Basic RRT implementations in 2D and 3D.

Uses RRT for swing-up of a simple pendulum. The RRT_pend.m matlab script will plot the RRT and output the control torques required. The RRT_pend_novisuals.m matlab script outputs the control torques required, without showing a plot. The RRT_pend_fromC.m matlab script saves the control torques from 'build-RRT_pend_C-Desktop_Qt_5_3_GCC_64bit-Debug/data.txt' into the matlab workspace. The data.txt file is generated from the C version of the RRT algorithm (source in 'RRT_pend_c'). The pend_sim_euler.slx is a simulink simulation of the simple pendulum. To use the simulink simulation, run either of the following first:

    >> control = RRT_pend;
            OR
    >> control = RRT_pend_novisuals;
            OR
    >> RRT_pend_fromC;      (after running the C code)
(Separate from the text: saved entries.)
vCPUs (Intel Xeon)"}, {"method": "r²SCAN", "program": "VASP 6.6.1", "values": {"formation energy": -2.384, "cohesive energy": 4.5}, "minus_measured": {"formation energy": 0.086, "cohesive energy": 0.05}, "volume_above_measured_percent": -0.6, "magnetic_order": "antiferromagnetic"}, {"method": "r²SCAN", "program": "ABINIT 10.8.3", "notes": ["With this program's PAW files, the formation energies of some oxides, nitrides and fluorides lay 0.04 to 0.07 eV per atom from another program's in tests."], "values": {"formation energy": -2.354}, "minus_measured": {"formation energy": 0.116}, "volume_above_measured_percent": -1.2, "magnetic_order": "antiferromagnetic"}, {"method": "r²SCAN+D3", "program": "our DFT code", "caution": "Some of these results are doubtful; see the notes after them.", "values": {"formation energy": -2.386}, "minus_measured": {"formation energy": 0.084}, "volume_above_measured_percent": -2.1, "magnetic_order": "antiferromagnetic", "vCPU_hours": 0.4, "longest_run": "Our DFT code, r²SCAN+D3 relaxation (6 atoms, 504 k-points, spin-polarised, 6 steps): 38 s on 16 vCPUs (AMD EPYC)"}, {"method": "r²SCAN+D4", "program": "our DFT code", "values": {"formation energy": -2.395}, "minus_measured": {"formation energy": 0.075}, "volume_above_measured_percent": -1.9, "magnetic_order": "antiferromagnetic", "vCPU_hours": 0.51, "longest_run": "Our DFT code, r²SCAN+D4 relaxation (6 atoms, 504 k-points, spin-polarised, 6 steps): 62 s on 16 vCPUs (Intel Xeon)"}, {"method": "r²SCAN+rVV10", "program": "our DFT code", "values": {"formation energy": -2.384, "cohesive energy": 4.62}, "minus_measured": {"formation energy": 0.086, "cohesive energy": 0.17}, "volume_above_measured_percent": -2.4, "magnetic_order": "antiferromagnetic", "vCPU_hours": 0.41, "longest_run": "Our DFT code, r²SCAN+rVV10 relaxation (6 atoms, 175 k-points, spin-polarised, 6 steps): 33 s on 4 vCPUs (AMD EPYC)"}, {"method": "r²SCAN-L", "program": "VASP 6.6.1", "notes": ["In our tests this functional took one or more elements, which it isn't run on, to energies that seem too low by over 0.1 eV per atom. A compound could do the same."], "values": {"formation energy": -2.138}, "minus_measured": {"formation energy": 0.332}, "volume_above_measured_percent": -0.4, "magnetic_order": "antiferromagnetic"}], "functionals with a Hubbard U": [{"method": "PBE+U", "program": "our DFT code", "is_fitted_to_such_measurements": true, "notes": ["The reference energies of O₂, F₂, Cl₂ and each metal with a U, and most values of U, were fitted to measured formation enthalpies, which may have included this crystal's."], "values": {"formation energy": -2.612}, "minus_measured": {"formation energy": -0.142}, "volume_above_measured_percent": 5.9, "magnetic_order": "antiferromagnetic", "vCPU_hours": 0.17, "longest_run": "Our DFT code, PBE+U single point with band energies (6 atoms, 504 k-points, bands at 142 k-points, spin-polarised): 22 s on 4 vCPUs (Intel Xeon)"}, {"method": "r²SCAN+U", "program": "our DFT code", "is_fitted_to_such_measurements": true, "notes": ["The reference energies of O₂, F₂, Cl₂ and each metal with a U, and most values of U, were fitted to measured formation enthalpies, which may have included this crystal's."], "values": {"formation energy": -2.537}, "minus_measured": {"formation energy": -0.067}, "volume_above_measured_percent": 0.8, "magnetic_order": "antiferromagnetic", "vCPU_hours": 0.26, "longest_run": "Our DFT code, r²SCAN+U relaxation (6 atoms, 175 k-points, spin-polarised, 5 steps): 25 s on 4 vCPUs (Intel Xeon)"}], "hybrid functionals": [{"method": "B3LYP", "program": "our DFT code", "values": {"formation energy": -2.68}, "minus_measured": {"formation energy": -0.21}, "volume_above_measured_percent": 3.1, "magnetic_order": "antiferromagnetic", "vCPU_hours": 1.5, "longest_run": "Our DFT code, B3LYP relaxation (6 atoms, 64 k-points, spin-polarised, 5 steps): 80 s on 16 vCPUs (AMD EPYC)"}, {"method": "HSE06", "program": "our DFT code", "values": {"formation energy": -2.604}, "minus_measured": {"formation energy": -0.134}, "volume_above_measured_percent": 1.2, "magnetic_order": "antiferromagnetic", "vCPU_hours": 1.6, "longest_run": "Our DFT code, HSE06 relaxation (6 atoms, 64 k-points, spin-polarised, 6 steps): 89 s on 16 vCPUs (Intel Xeon)"}, {"method": "HSE06+D3", "program": "our DFT code", "caution": "Some of these results are doubtful; see the notes after them.", "values": {"formation energy": -2.622}, "minus_measured": {"formation energy": -0.152}, "volume_above_measured_percent": -0.8, "magnetic_order": "antiferromagnetic", "vCPU_hours": 1.5, "longest_run": "Our DFT code, HSE06+D3 relaxation (6 atoms, 64 k-points, spin-polarised, 6 steps): 88 s on 16 vCPUs (AMD EPYC)"}, {"method": "HSEsol", "program": "our DFT code", "values": {"formation energy": -2.557}, "minus_measured": {"formation energy": -0.087}, "volume_above_measured_percent": -2.6, "magnetic_order": "antiferromagnetic", "vCPU_hours": 1.5, "longest_run": "Our DFT code, r²SCAN single point (24 atoms, 32 k-points, spin-polarised, light settings): 72 s on 4 vCPUs (Intel Xeon)"}, {"method": "PBE0", "program": "our DFT code", "values": {"formation energy": -2.614}, "minus_measured": {"formation energy": -0.144}, "volume_above_measured_percent": 1.1, "magnetic_order": "antiferromagnetic", "vCPU_hours": 1.6, "longest_run": "Our DFT code, PBE0 relaxation (6 atoms, 64 k-points, spin-polarised, 6 steps): 79 s on 16 vCPUs (AMD EPYC)"}, {"method": "r²SCAN0", "program": "our DFT code", "values": {"formation energy": -2.905}, "minus_measured": {"formation energy": -0.435}, "volume_above_measured_percent": -1.5, "magnetic_order": "antiferromagnetic", "vCPU_hours": 1.5, "longest_run": "Our DFT code, r²SCAN0 relaxation (6 atoms, 64 k-points, spin-polarised, 4 steps): 88 s on 16 vCPUs (Intel Xeon)"}, {"method": "r²SCANh", "program": "our DFT code", "values": {"formation energy": -2.595}, "minus_measured": {"formation energy": -0.125}, "volume_above_measured_percent": -1.3, "magnetic_order": "antiferromagnetic", "vCPU_hours": 1.3, "longest_run": "Our DFT code, r²SCAN single point (24 atoms, 32 k-points, spin-polarised, light settings): 72 s on 4 vCPUs (Intel Xeon)"}], "the RPA": [{"method": "RPA", "program": "VASP 6.6.1", "structure_from": "r²SCAN+U", "magnetic_order_of_its_ground_state": "antiferromagnetic", "qualified_as": {"formation energy": "from ferromagnetic bcc Fe and F₂ molecules"}, "uncertainty_of_the_calculation": {"formation energy": 0.05, "cohesive energy": 0.21}, "notes": ["In our tests on six magnetic compounds with O, S or F and no f element, VASP's RPA missed the measured formation enthalpies by 0.05 eV per atom on average (r²SCAN by 0.08), and bound NiO 0.12 too weakly.", "The RPA's orbitals, r²SCAN's and not PBEsol's, were chosen here partly because they matched measured energies and volumes slightly better, in tests that may have included this crystal."], "values": {"formation energy": -2.41, "cohesive energy": 4.29}, "minus_measured": {"formation energy": 0.06, "cohesive energy": -0.16}}]}, "without_a_value": [{"methods": ["AM05 in VASP"], "why": "It ran, and gave no value of this that we count. Its report says: Elemental F couldn't be calculated in AM05, so there is no formation energy."}, {"methods": ["optB86b-vdW in VASP"], "why": "It ran, and gave no value of this that we count. Its report says: Elemental Fe couldn't be calculated in optB86b-vdW, so there is no formation energy."}, {"methods": ["SCAN in VASP"], "why": "Our set-up doesn't run it."}, {"methods": ["AFQMC on cohesion"], "why": "Our set-up doesn't run it: As it's set up here, AFQMC walks closed shells at one k-point, so it takes only an insulator without moments, and this crystal isn't one."}, {"methods": ["diffusion Monte Carlo on cohesion"], "why": "Our set-up doesn't run it: As it's set up here, diffusion Monte Carlo takes only an insulator without moments, and this crystal isn't one."}], "notes_on_the_results": {"notes_on_several_methods": [{"methods": ["PBE+D3", "revPBE+D3", "r²SCAN+D3", "HSE06+D3"], "note": "D3's coefficients change steeply with this crystal's size, which may have given it a false cell, energy, modulus or magnetic order."}]}}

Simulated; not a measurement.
{"formula": "Ti2AlN", "space_group": "P6_3/mmc", "property": "relaxed structure and ground state", "method": {"name": "BLYP", "program": "dft", "in_general": "The crystal is relaxed with density functional theory in a plane-wave PAW code, using BLYP, a GGA functional, with spin. DFT starts from a learned potential's guess (PET-MAD or PET-OMat) where that lies near the starting structure, and from the starting structure too where the guess goes far. A few collinear magnetic orders are tried wherever a moment survives, and the relaxation keeps the starting symmetry unless such an order lowers it. All this is at 0 K, for perfectly ordered crystals, without zero-point energy, spin–orbit coupling, a Hubbard U or long-range dispersion forces."}, "values": {"volume_Å3_per_atom": 13.66, "density_g_per_cm3": 4.16, "formation_energy_eV_per_atom": -1.123, "band_gap_eV": 0.0, "magnetic_order": "none"}, "structure": {"cell": {"a": 3.037, "c": 13.683}, "sites": [["Ti", "4f", "1/3", "2/3", 0.5855], ["Al", "2c", "1/3", "2/3", 0.25], ["N", "2a", 0, 0, 0]], "relaxed_in": "BLYP", "starting_structure": "a calculated one from the Materials Project", "before_relaxation": {"space_group": "P6_3/mmc", "cell": {"a": 2.98, "c": 13.624}, "sites": [["Ti", "4f", "1/3", "2/3", 0.5858], ["Al", "2c", "1/3", "2/3", 0.25], ["N", "2a", 0, 0, 0]]}}, "notes_on_the_results": {"notes": ["Relaxed Ti₂AlN: space group P6_3/mmc, 8 atoms in the primitive cell, 13.66 Å³ per atom, 4.16 g/cm³", "Neighbours: Ti has 3 N at 2.11 Å, 3 Al at 2.85 Å and 9 Ti (3 at 2.92 and 6 at 3.04 Å). Al has 6 Ti at 2.85 Å and 6 Al at 3.04 Å [anticuboctahedron]. N has 6 Ti at 2.11 Å [NTi₆ octahedron].", "Formation energy: −1.123 eV per atom, from hcp Ti (space group P6_3/mmc), fcc Al (space group Fm-3m) and N₂ molecules.", "Magnetism: no moments. No lower state came from starting with parallel spins.", "Band gap (BLYP): none, so it is a metal. The density of states at the Fermi level, averaged over about 0.1 eV, is 0.51 per eV per atom."]}, "run_times": {"this_calculation": ["BLYP single point, 5 runs (8 atoms): from 8 s (432 k-points, light settings) to 13 s (1,024 k-points) on 4 vCPUs (Intel Xeon), summing to 51 s.", "BLYP relaxation, 2 runs (8 atoms): 16 s (441 k-points, 5 steps) and 22 s (1,024 k-points, 4 steps) on 4 vCPUs (Intel Xeon).", "BLYP single point with band energies (8 atoms, 507 k-points, bands at 174 k-points): 12 s on 4 vCPUs (Intel Xeon).", "Together these used 6.7 vCPU-minutes."]}}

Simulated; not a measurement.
{"formula": "CoRu7", "space_group": "P-6m2", "property": "plasma frequency and Fermi velocity", "method": {"name": "r²SCAN", "program": "The DFT code and BoltzTraP2 26.3.1", "known_error": "In our tests on 28 metals, its plasma frequencies missed the measured ones by 13% in the median and were mostly too high, most of all in the magnets Fe and FeSn, at 1.7 and 2.6 times the measured."}, "notes": ["BoltzTraP2 interpolated the bands from 2924 irreducible k-points. The sums over the Fermi surface are at 300 K, without spin–orbit coupling, averaged over magnetic domains. The plasma frequency is Drude's, unscreened. All electrons are taken to have one mean free path λ, which isn't calculated. Correlations that make electrons heavier are left out.", "These are the figures of the magnetic order that is given, and can change much with that order.", "The remaining notes are on the crystal's structure and ground state.", "r²SCAN puts the magnetic metals Cr, Fe and Co too low in energy beside many of their compounds, so one that has been made can seem unstable, most of all where that element is among its competing phases.", "r²SCAN can give a metal moments that are too large, or that the real one lacks, and can choose the wrong order."], "caution": "The crystal's structure or ground state is in some doubt; see the notes after the results.", "values": {"plasma_frequency_eV": 4.81, "rms_fermi_velocity_1e5_m_per_s": 3.43, "resistivity_times_mean_free_path_1e-16_ohm_m2": 7.87, "lowest_plasma_frequency_eV": 4.75, "highest_plasma_frequency_eV": 4.94, "resistivity_times_mean_free_path_along_best_axis_1e-16_ohm_m2": 7.01, "resistivity_times_mean_free_path_along_worst_axis_1e-16_ohm_m2": 8.39}, "structure": {"cell": {"a": 5.368, "c": 4.224}, "sites": [["Co", "1a", 0, 0, 0], ["Ru", "1d", "1/3", "2/3", 0.5], ["Ru", "3j", 0.5001, 0.4999, 0], ["Ru", "3k", 0.838, 0.162, 0.5]], "relaxed_in": "r²SCAN", "starting_structure": "an ordered model of a disordered alloy, made by putting other elements into a structure from the Materials Project or the Crystallography Open Database and relaxing it with the learned potential PET-OMat"}, "ground_state": {"method": "r²SCAN", "program": "dft", "energy_above_hull_meV_per_atom": 77, "magnetic_order": "antiferromagnetic"}, "notes_on_the_results": {"notes": ["The plasma frequency is 4.75 eV in the ab plane and 4.94 along c, with a root mean square of 4.81.", "The resistivity times λ is 8.39 × 10⁻¹⁶ Ω m² in the ab plane and 7.01 along c, with a harmonic mean of 7.87.", "The remaining notes are on the crystal's structure and ground state.", "A non-collinear magnetic order, of which none was calculated, is likely to be lower."]}, "run_times": {"this_property": ["r²SCAN single point with band energies, 21 runs (16 atoms, 432 k-points, spin-polarised): from 34 s (bands at 72 k-points) to 2.0 min (bands at 324 k-points) on 16 vCPUs, summing to 29 min.", "BoltzTraP2, band interpolation and Boltzmann transport, 5 runs (16 atoms, 30 bands): from 6 s (72 irreducible k-points) to 66 s (2,924 irreducible k-points) on 4 vCPUs (Intel Xeon), summing to 1.9 min.", "Together these used 7.7 vCPU-hours."]}}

Uses RRT for swing-up of an acrobot. The RRT_acrobot.m matlab script outputs the control torques required, without showing a plot. The RRT_acrobot_fromC.m matlab script saves the control torques from 'build-RRT_acrobot_C-Desktop_Qt_5_3_GCC_64bit-Debug/data.txt' into the matlab workspace. The data.txt file is generated from the C version of the RRT algorithm (source in 'RRT_acrobot_c'). The acrobot_sim_v3.slx is a simulink simulation of the acrobot. To use the simulink simulation, run either of the following first:

    >> control = RRT_acrobot
            OR
    >> RRT_acrobot_fromC;      (after running the C code)

Not sure if PFL implementation is working properly (probably needs task space PFL).

• get basic RRT implementation for acrobot working
• implement in C (manually)
• test in CUDA
• partial feedback linearization (need to work on task space PFL)

• parallelize using multi-RRT (test with dual-RRT first)